Because Tibetan Buddhism emphasizes mind, many people practice with little or no engagement of the body. In a compassion practice such as taking and sending, for instance, they are often unaware or worse, ignore, how emotional resistance to compassion takes expression in the body and ride over it. This, of course, is a form of suppression, and results in problems down the line. The body level is important because, for me at least, it is where I most reliably detect imbalances.
Another important element in practice is listening, listening to the body, listening to feelings, even the small ones that are often afraid to make themselves known, and listening to the sound of your own voice, both the voice you use to communicate with others and the interior voices that various parts of you use to communicate with each other. There are other levels of listening that are more difficult to describe, but these three give you a good start.

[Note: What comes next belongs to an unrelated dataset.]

{"fall_at_300_K_percent": 31, "added_thermal_resistivity_at_300_K_m_K_per_kW": 2.8, "conductivity_at_300_K_with_part_of_the_scattering_W_per_m_K": {"the change of the bonds alone, as if the guest had no mass": 113}, "other_conductivities_W_per_m_K": {"across c, at 300 K": {"pure": 112, "with_defects": 83.6}, "along c, at 300 K": {"pure": 265, "with_defects": 169}, "at 200 K": {"pure": 302, "with_defects": 171}, "at 400 K": {"pure": 109, "with_defects": 83.1}, "at 600 K": {"pure": 64.9, "with_defects": 54.7}, "with boundaries that limit free paths to 20 nm, at 300 K": {"pure": 23.2, "with_defects": 19.3}, "with boundaries that limit free paths to 100 nm, at 300 K": {"pure": 58.8, "with_defects": 41.5}, "with boundaries that limit free paths to 1000 nm, at 300 K": {"pure": 119, "with_defects": 78.5}}, "below_which_half_of_the_heat_is_carried_by_relaxation_times_at_300_K": {"frequency_THz": {"pure": 5.0, "with_defects": 4.0}, "free_path_nm": {"pure": 210, "with_defects": 260}}, "mean_scattering_rates_of_phonons_at_300_K_per_ns": {"2 THz": {"by_the_defects": 0.45, "by_their_bonds_alone": 0.45, "in_the_pure_crystal": 8.0}, "3 THz": {"by_the_defects": 3.6, "by_their_bonds_alone": 3.5, "in_the_pure_crystal": 17}, "4 THz": {"by_the_defects": 5.7, "by_their_bonds_alone": 5.6, "in_the_pure_crystal": 21}, "6 THz": {"by_the_defects": 40, "by_their_bonds_alone": 40, "in_the_pure_crystal": 46}, "8 THz": {"by_the_defects": 75, "by_their_bonds_alone": 74, "in_the_pure_crystal": 65}, "12 THz": {"by_the_defects": 76, "by_their_bonds_alone": 75, "in_the_pure_crystal": 110}}}, "resonance": "no clear one up to 13 THz, below which over 90% of the pure crystal's heat is carried", "the_guest's_neighbours": [{"to": "2 Si", "distance_Å": 1.61, "stretching_constant_eV_per_Å2": 4.8}, {"to": "2 N", "distance_Å": 2.1, "stretching_constant_eV_per_Å2": 4.1}, {"to": "1 N", "distance_Å": 2.11, "stretching_constant_eV_per_Å2": 3.7}, {"to": "1 N", 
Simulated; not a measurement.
{"property": "adsorption energy beyond DFT", "adsorbate": "PH3", "adsorbate_name": "phosphine", "adsorbate_formula": "H3P", "surface": "amorphous SiO₂ with 4.1 OH per nm²", "series": ["Adsorption of the hydrides of Si, P, S and Cl on amorphous SiO₂ with 4.1 OH per nm², changing the element", "Adsorption of the hydrides of group 15 on amorphous SiO₂ with 4.1 OH per nm², changing the element", "Adsorption of the compounds MH3 on amorphous SiO₂ with 4.1 OH per nm², changing the central atom M", "Adsorption of PH3 on hydroxylated amorphous oxides, changing the oxide", "Adsorption of PH3 on hydroxylated SiO₂, changing its form and face", "Adsorption of PH3 on the metals, nitrides and oxides that meet in selective deposition, changing the surface", "Adsorption of PH3 on amorphous SiO₂, changing how the surface is ended"], "definition": "The energy of the slab with one adsorbate, less those of the relaxed clean slab and the free adsorbate, so that a negative one means binding. It has no zero-point, thermal or spin–orbit term.", "slab": "The slab was cut from a glass that the learned potential PET-MAD-S 1.6 quenched from the melt, and that r²SCAN+rVV10 relaxed to zero stress. Its lower part is held, and the cut bonds there are capped with H or OH. That potential chose which silanols to condense, and annealed the top, and r²SCAN+rVV10 then chose among several forms. Its cell has 60 O, 29 Si and 12 H, and one adsorbate on one side, which is 0.69 per nm².", "structures": "A value beyond DFT is from single points on r²SCAN+rVV10's lattice and structures, and not at its own minimum. The structure with the adsorbate is the lowest found in which it stays whole, from poses that learned potentials proposed. No atom of it is within bonding distance of the surface, and it has no ordinary hydrogen bond.", "methods": {"RPA": "Exact exchange and the RPA's correlation on PBEsol's orbitals, with PAW, cutoffs of 570 eV for the orbitals and 200 eV for the response, and the DFT code's own corrections for that cutoff and for the mesh. It takes the whole slab, without spin, in a cell 22 Å high, with the Γ point, and the free adsorbate in a box. rSE adds renormalised single excitations.", "CCSD(T)-corrected": "The slab's value in RPA+rSE, plus CCSD(T)'s less RPA+rSE's on the slab's atoms that lie round the adsorbate, which are cut alike from the clean slab. With H on their 14 cut bonds they make the cluster H16O11Si8. CCSD(T) is MP2, extrapolated from triple- and quadruple-zeta sets with half of the counterpoise correction, plus its difference from MP2 in the smaller set, with frozen cores, frozen natural orbitals and a tolerance of 1 meV. The sets are correlation-consistent, with diffuse functions on O and P. The cluster's RPA is extrapolated like its MP2, and its functionals take the larger set.", "the functionals": "Plane-wave PAW DFT, with a dipole correction and Gaussian smearing of 0.01 eV, extrapolated to none. r²SCAN+rVV10 relaxed the slabs at a cutoff of 570 eV with the Γ point. rev-vdW-DF2, RPBE-D3, HSE06-D3 and ωB97M-V are self-consistent single points on those structures, at 510 eV (570 for ωB97M-V). D3 is the dftd3 library's, with zero damping for RPBE and Becke–Johnson damping for HSE06. The free adsorbate is in a box, at Γ. The DFT code's cutoffs are the middle of a smooth edge, and its single points have its search for lower electronic states. The slab's runs have no spin, and that with the adsorbate was tested for a magnetic state."}, "known_errors": {"beyond DFT": "This sort of face and adsorbate is unchecked against measurements. Against 14 measured energies of small molecules on hydroxylated silica, CCSD(T)-corrected erred by 0.43 eV (79%) on average, nearly all by binding too strongly, which missed our marks; r²SCAN+rVV10 erred by 0.51 eV (95%) in the same cases. All but one set a powder against the best site of one patch of glass, which is a hollow or a strained Si. In tests of convergence alone, a finer mesh or a higher response cutoff moved the RPA by 0.01 eV (1%) on average. A larger cluster moved the corrected value by 0.01 eV (1%). It also keeps the difference between RPA+rSE in plane waves and in Gaussians, which was 0.02 eV (2%) on average and 0.09 eV at most.", "the functionals": "Against 14 measured energies of small molecules on hydroxylated silica, r²SCAN+rVV10 failed our check. It missed them by 0.51 eV on average (95% of their mean), mostly binding too strongly, and changes between like cases by 0.30 eV (326%). The other methods' errors in the energies were 83% in rev-vdW-DF2, 78% in RPBE-D3, 101% in HSE06-D3 and 93% in ωB97M-V. All but one of those cases set a powder against the best site of a small patch of glass, which has deep hollows and strained Si. They leave out additions across a Si–O bond, by a rule made after the first results. On quartz, the one crystal, r²SCAN+rVV10's error was 5%. None of those adsorbates had P. In 76 adsorptions of molecules on silicon and, less often, its oxide and nitride, mostly weak ones, the mean differences from our values corrected to CCSD(T) were 8% (0.05 eV) for r²SCAN+rVV10, 10% for rev-vdW-DF2, 12% for ωB97M-V, 15% for RPBE-D3 and 17% for HSE06-D3. In 70 random cases, two searches that were at least as thorough as this one differed by over 0.05 eV in five (by up to 1.2 eV, or about 50%), and in a sixth only one of them found a minimum with the molecule whole. So a lower structure is missed in a few per cent or more. In 25 cases, 1.3 to 2 times the area moved the energy by 0.02 eV on average (1%), and 0.19 at most. In 27 cases on nine crystalline faces, a slab half as thick again moved it by 0.01 eV on average (1%) and 0.08 at most, but on rutile TiO₂(110) the thickness moved it by up to 0.3 eV (12%). In r²SCAN+rVV10, freeing the upper half of the held atoms moved 20 molecules' binding energies on five glass slabs ended with OH, F or NHx by 0.01 eV on average (1%) and 0.06 at most (4%), but those on bare alumina and dried silica by up to 18% and 28%."}, "notes": ["This is one patch of 1.5 nm² of one glass, whose sites differ from each other and from other patches'. It has strained small rings, and hollows about 5 Å deep.", "The clean face also has a rearranged form, which lies about 1.6 eV below its first one in r²SCAN+rVV10, in a slab of 101 atoms. The energies here count from a higher, metastable form."], "adsorption_energy_eV": {"CCSD(T)-corrected": -0.43, "RPA+rSE": -0.45, "RPA": -0.36, "r²SCAN+rVV10": -0.48, "rev-vdW-DF2": -0.47, "RPBE-D3": -0.47, "HSE06-D3": -0.56, "ωB97M-V": -0.46}, "agreement": "All the methods agree on the sign.", "by_how_much_each_binds_more_than_that_CCSD(T)_value_percent": {"RPA+rSE": 5, "RPA": -16, "r²SCAN+rVV10": 12, "rev-vdW-DF2": 9, "RPBE-D3": 9, "HSE06-D3": 30, "ωB97M-V": 7}, "parts_of_RPA+rSE_eV": {"without_correlation": 0.13, "RPA_correlation": -0.49, "single_excitations": -0.09}, "the_cluster": {"adsorption_energy_on_it_alone_eV": {"r²SCAN+rVV10": -0.34, "ωB97M-V": -0.31, "Hartree–Fock": 0.06, "MP2": -0.33, "RPA": -0.23, "RPA+rSE": -0.32, "CCSD(T)": -0.3}, "the_slab's_CCSD(T)_value_with_r²SCAN+rVV10_in_place_of_RPA+rSE_eV": -0.44, "whole_counterpoise_correction_of_extrapolated_MP2_eV": 0.005, "largest_T1_diagnostic": 0.013, "structure": {"about": "In Å, with z along the outward normal. The cluster's last 14 H are its caps.", "adsorbate": ["P 0.00 0.00 0.00", "H 1.33 0.45 -0.16", "H 0.25 -0.81 1.13", "H 0.09 -1.04 -0.95"], "cluster": ["O -1.93 0.03 -4.24", "Si -0.31 0.06 -4.12", "Si -3.20 -0.89 -3.87", "Si 0.40 -2.97 -3.65", "O 0.34 -1.34 -3.58", "O -1.10 -3.51 -3.42", "O 0.08 1.32 -3.14", "Si -2.05 -4.72 -2.98", "O 1.33 -3.67 -2.52", "Si -0.43 2.87 -3.04", "O -2.92 -1.42 -2.38", "O -3.11 -4.07 -1.91", "Si 1.94 -5.02 -1.83", "O -1.95 2.90 -2.45", "Si -3.35 -2.55 -1.32", "Si -2.47 3.35 -0.95", "O 0.36 3.92 -2.07", "O -2.40 -2.32 -0.03", "H -2.55 -2.84 0.76", "O -2.55 2.07 0.04", "H -1.81 1.43 0.06", "H 0.15 0.32 -5.51", "H -3.30 -2.04 -4.80", "H -4.48 -0.15 -3.99", "H 0.84 -3.43 -4.99", "H -2.73 -5.25 -4.19", "H -1.26 -5.87 -2.48", "H -0.22 3.47 -4.39", "H 2.49 -5.95 -2.85", "H 0.95 -5.73 -0.99", "H 3.06 -4.64 -0.92", "H -4.79 -2.33 -1.01", "H -3.85 3.90 -1.04", "H -1.56 4.40 -0.43", "H -0.11 4.67 -1.69"]}}, "run_times": ["r²SCAN+rVV10 and ωB97M-V on capped clusters or the free adsorbate, in a quadruple-zeta basis, in the DFT code (39 atoms): 12 s on one H200.", "r²SCAN+rVV10 and ωB97M-V on capped clusters or the free adsorbate, in a quadruple-zeta basis, in the DFT code (4 atoms): 3 s on 16 vCPUs (AMD EPYC).", "MP2 on capped clusters or the adsorbate, in triple- and quadruple-zeta bases, in the DFT code (39 atoms): 82 s on one H200.", "MP2 on capped clusters or the adsorbate, in triple- and quadruple-zeta bases, in the DFT code (4 atoms): 3 s on 16 vCPUs (AMD EPYC).", "the RPA on PBEsol's orbitals, for capped clusters or the adsorbate, in triple- and quadruple-zeta bases, in the DFT code (35 atoms): 97 s on one H200.", "the RPA on PBEsol's orbitals, for capped clusters or the adsorbate, in triple- and quadruple-zeta bases, in the DFT code (4 atoms): 4 s on 16 vCPUs (AMD EPYC).", "CCSD(T) on capped clusters or the free adsorbate, in a triple-zeta basis, in the DFT code (39 atoms): 28 s on one H200.", "CCSD(T) on capped clusters or the free adsorbate, in a triple-zeta basis, in the DFT code (4 atoms): 4 s on 16 vCPUs (AMD EPYC).", "the RPA on PBEsol's orbitals, in the DFT code, 2 runs (101 to 105 atoms): 56 to 61 s each on one H200.", "the RPA on PBEsol's orbitals, in the DFT code (4 atoms): 15 s on one H100."]}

Listening doesn’t mean that you take what you hear at face value. Just because something feels right doesn’t necessarily make it so. Take listening deeper, until you know not only what is being said but also who or what you are listening to and who or what is listening. This knowing is not arrived at through analysis, inference, or deduction. The knowing on which you rely on in practice must be a direct knowing, a knowing in which you have gone empty.

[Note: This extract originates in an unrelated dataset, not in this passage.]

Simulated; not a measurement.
{"formula": "Zn2VO(PO4)2", "space_group": "I4cm", "property": "band gap and magnetic moments under pressure", "method": {"name": "r²SCAN+U (U = 1 eV on V), from cells of slightly less and more volume with the shape and atoms relaxed, at 0 K", "program": "dft", "known_error": "In our tests of r²SCAN on nine mostly stiff crystals without moments, the gap's dE/d ln V was on average 1.0 eV from the measured one and its dE/dP 7 meV per GPa, though a soft crystal's error per GPa can be many times that, and those tests say nothing of a magnet's slopes."}, "notes": ["The remaining notes are on the crystal's structure and ground state.", "r²SCAN+U can choose the wrong magnetic order, or give one to a crystal that really has none.", "A U can give moments to a compound with one d electron that really has none, as it does the metal SrVO₃, and VO₂, whose ions really pair."], "caution": "Some of these results are doubtful; see the notes after them.", "values": {"gap_slope_with_pressure_meV_per_GPa": 4.0, "gap_slope_with_log_volume_eV": -0.31, "least_direct_gap_slope_with_log_volume_eV": -0.44, "log_moment_slope_with_log_volume": 0.21, "hydrostatic_bulk_modulus_GPa": 77.6}, "structure": {"cell": {"a": 8.91, "c": 9.07}, "sites": [["Zn", "8c", 0.1182, 0.6182, 0], ["V", "4a", 0, 0, 0.164], ["P", "8c", 0.1937, 0.6937, 0.6448], ["O", "4a", 0, 0, 0.3382], ["O", "8c", 0.105, 0.605, 0.5275], ["O", "8c", 0.1493, 0.6493, 0.797], ["O", "16d", 0.1354, 0.173, 0.6121]], "relaxed_in": "r²SCAN+U (U = 1 eV on V)", "starting_structure": "a measured one from the Crystallography Open Database"}, "ground_state": {"method": "r²SCAN+U", "program": "dft", "energy_above_hull_meV_per_atom": 5, "band_gap_eV": 3.05, "magnetic_order": "antiferromagnetic"}, "notes_on_the_results": {"notes": ["With 2% less and more volume (steps of 0.02 in ln V), and the shape and atoms relaxed, in the same magnetic order, the pressure changes by +1.55 and −1.55 GPa, which is a bulk modulus of 77.6 GPa. Each 1% of volume changes a by 0.26% and c by 0.48%.", "The r²SCAN+U gap changes by +6 meV when squeezed and by −6 meV when stretched, so dE/d ln V is −0.31 eV and dE/dP is 4.0 meV per GPa.", "The least direct gap changes by +9 meV when squeezed and by −9 meV when stretched, so its dE/d ln V is −0.44 eV and its dE/dP is 5.7 meV per GPa.", "The integral of the spin density's size, which is 0.10 μB per atom, changes by −0.43% when squeezed and by +0.43% when stretched, so d ln m/d ln V is 0.21.", "A slope of under 1 eV in the volume is within the method's error, so even its sign is unsure."]}, "run_times": {"this_property": ["r²SCAN+U relaxation in a fixed cell, 5 runs (28 atoms, 5×5×5 k-mesh, spin-polarised): from 47 s (2 steps) to 84 s (5 steps) on 16 vCPUs (AMD EPYC), summing to 5.2 min.", "r²SCAN+U single point with band energies, 3 runs (28 atoms, 5×5×5 k-mesh, bands at 16 k-points, spin-polarised): 30 to 33 s each on 16 vCPUs (AMD EPYC), summing to 95 s.", "Together these used 1.8 vCPU-hours."]}}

And that is probably the most important point in practice, that you learn how to go empty, whatever practice you are doing—whether it is a physical practice, a ceremony or ritual, a prayer, the cultivation of some quality be it compassion, loving kindness, or devotion, or a way of experiencing life, be it as a dream, a mirage, or a reflection. It sounds simple, and it is, but simple does not mean easy. Going empty is a letting go not only of self, but also any self-investment in doing the practice or in the results of practice.
That self-investment can often recognized by a clinging to the illusion of control that arises when a transition begins, a transition from you working on the practice to the practice working on you. If you can, when that clinging to a sense of control arises, let it be like any other thought or movement in mind. Let it be and don't do anything with it as you step, perhaps for the first time, into the unknown.